• What is needed
Give the number of lines in this listing that contain "paper", with no other words.

⁂

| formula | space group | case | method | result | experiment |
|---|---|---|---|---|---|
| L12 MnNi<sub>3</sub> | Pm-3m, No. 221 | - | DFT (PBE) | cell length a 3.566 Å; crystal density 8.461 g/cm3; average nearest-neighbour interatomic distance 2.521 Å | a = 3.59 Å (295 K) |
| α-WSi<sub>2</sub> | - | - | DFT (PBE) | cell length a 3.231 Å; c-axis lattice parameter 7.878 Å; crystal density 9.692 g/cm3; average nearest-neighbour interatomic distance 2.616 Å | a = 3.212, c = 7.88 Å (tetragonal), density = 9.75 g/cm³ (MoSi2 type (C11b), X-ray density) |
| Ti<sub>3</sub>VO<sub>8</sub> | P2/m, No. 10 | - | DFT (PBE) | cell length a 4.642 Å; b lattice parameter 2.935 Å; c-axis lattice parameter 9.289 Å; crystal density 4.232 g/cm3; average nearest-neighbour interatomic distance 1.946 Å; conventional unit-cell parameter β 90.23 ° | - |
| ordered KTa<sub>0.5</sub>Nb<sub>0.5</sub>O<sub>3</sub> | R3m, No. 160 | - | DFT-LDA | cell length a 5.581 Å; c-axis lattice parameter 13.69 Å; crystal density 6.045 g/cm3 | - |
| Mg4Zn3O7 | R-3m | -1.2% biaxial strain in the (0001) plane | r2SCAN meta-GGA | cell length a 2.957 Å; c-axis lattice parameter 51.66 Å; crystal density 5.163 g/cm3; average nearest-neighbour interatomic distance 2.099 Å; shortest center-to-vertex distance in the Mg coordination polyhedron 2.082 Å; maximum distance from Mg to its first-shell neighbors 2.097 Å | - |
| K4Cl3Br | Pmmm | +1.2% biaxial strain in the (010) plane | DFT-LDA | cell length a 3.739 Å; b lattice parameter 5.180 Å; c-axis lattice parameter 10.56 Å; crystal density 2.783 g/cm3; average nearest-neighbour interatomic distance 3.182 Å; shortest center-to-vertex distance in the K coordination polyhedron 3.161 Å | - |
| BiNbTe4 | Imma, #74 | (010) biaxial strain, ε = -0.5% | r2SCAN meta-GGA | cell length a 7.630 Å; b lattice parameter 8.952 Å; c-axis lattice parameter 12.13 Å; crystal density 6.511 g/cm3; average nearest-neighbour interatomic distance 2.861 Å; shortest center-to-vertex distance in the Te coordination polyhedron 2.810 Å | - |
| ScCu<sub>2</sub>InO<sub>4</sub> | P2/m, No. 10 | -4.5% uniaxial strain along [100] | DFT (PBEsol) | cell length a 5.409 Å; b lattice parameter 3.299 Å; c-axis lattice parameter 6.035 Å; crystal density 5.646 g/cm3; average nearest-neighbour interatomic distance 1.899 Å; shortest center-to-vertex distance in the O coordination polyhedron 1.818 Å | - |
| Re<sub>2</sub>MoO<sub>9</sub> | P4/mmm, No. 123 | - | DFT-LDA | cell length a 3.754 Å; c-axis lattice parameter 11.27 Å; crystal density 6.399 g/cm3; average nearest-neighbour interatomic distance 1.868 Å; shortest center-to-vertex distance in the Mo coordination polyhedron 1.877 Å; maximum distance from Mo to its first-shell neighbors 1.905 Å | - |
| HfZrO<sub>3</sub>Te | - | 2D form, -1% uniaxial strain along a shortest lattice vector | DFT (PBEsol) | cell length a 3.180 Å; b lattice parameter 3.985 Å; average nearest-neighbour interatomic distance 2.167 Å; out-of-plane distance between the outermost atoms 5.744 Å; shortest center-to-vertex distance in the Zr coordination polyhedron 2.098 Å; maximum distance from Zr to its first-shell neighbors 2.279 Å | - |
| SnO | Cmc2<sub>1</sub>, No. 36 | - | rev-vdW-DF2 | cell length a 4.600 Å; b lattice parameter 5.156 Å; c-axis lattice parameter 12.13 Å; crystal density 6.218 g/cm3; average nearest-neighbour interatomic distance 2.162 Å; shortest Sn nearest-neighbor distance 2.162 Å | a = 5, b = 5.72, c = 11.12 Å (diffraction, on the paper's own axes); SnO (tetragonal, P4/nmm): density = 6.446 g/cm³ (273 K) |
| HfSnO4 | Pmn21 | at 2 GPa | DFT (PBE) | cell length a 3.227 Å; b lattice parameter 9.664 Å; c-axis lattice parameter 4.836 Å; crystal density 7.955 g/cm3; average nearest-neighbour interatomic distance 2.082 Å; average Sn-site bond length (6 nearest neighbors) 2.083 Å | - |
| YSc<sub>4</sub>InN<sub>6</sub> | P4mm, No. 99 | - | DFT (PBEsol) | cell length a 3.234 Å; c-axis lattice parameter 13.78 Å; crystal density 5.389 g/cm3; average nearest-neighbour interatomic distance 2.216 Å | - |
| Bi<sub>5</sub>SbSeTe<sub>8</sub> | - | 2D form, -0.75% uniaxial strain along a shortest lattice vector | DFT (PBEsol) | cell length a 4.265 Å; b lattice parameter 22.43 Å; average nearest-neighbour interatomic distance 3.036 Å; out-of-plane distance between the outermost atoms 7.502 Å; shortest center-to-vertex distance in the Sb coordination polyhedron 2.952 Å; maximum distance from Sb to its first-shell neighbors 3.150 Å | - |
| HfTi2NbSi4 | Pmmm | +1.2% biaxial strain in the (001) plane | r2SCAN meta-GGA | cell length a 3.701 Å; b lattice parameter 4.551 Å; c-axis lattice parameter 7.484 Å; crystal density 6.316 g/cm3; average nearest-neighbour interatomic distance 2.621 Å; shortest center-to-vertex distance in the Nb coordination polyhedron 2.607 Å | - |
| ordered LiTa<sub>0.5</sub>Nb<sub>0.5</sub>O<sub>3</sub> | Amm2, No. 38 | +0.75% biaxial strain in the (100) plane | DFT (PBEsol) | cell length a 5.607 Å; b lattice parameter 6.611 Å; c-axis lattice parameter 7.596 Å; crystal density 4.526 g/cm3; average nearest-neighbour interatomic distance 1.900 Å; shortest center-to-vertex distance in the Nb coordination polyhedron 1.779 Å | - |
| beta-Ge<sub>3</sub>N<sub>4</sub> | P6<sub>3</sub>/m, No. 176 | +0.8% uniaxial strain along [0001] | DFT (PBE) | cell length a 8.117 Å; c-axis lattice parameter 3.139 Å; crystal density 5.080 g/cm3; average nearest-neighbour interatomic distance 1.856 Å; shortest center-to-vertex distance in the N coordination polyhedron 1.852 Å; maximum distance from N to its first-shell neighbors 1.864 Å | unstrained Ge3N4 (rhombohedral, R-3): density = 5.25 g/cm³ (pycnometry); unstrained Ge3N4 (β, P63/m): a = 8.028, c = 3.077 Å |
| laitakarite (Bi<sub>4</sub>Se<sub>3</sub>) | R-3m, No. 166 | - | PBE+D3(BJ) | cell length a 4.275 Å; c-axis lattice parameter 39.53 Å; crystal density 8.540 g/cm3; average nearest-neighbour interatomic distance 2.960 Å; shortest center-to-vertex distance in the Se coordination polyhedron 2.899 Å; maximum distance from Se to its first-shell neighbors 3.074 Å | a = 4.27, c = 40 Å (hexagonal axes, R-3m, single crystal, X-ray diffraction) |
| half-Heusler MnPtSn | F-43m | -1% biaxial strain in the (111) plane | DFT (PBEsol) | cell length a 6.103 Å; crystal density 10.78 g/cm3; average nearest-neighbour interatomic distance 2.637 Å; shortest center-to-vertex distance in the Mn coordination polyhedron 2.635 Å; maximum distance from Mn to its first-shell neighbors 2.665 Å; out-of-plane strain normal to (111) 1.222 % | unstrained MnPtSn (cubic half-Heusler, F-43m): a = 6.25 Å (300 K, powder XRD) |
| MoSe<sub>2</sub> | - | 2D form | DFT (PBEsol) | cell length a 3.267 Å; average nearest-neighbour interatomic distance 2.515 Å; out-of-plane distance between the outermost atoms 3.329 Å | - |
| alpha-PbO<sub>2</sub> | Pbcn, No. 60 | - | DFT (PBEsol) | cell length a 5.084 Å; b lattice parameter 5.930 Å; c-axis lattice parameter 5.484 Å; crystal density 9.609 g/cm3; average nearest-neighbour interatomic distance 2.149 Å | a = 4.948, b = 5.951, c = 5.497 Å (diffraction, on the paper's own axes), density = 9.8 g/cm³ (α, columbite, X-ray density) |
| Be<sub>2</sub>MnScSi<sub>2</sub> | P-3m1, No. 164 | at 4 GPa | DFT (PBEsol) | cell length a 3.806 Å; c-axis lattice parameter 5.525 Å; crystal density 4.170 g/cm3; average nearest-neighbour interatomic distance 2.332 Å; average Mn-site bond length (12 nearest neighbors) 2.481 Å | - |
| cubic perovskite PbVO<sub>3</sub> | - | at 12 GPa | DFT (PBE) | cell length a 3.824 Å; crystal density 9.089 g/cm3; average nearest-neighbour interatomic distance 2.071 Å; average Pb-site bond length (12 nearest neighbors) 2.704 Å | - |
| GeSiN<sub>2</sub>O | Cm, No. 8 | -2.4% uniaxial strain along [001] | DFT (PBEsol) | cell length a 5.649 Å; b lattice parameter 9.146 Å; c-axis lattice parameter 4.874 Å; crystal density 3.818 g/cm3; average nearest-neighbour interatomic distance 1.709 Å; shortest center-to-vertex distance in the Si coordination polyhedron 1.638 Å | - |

⁂

• Answer section
2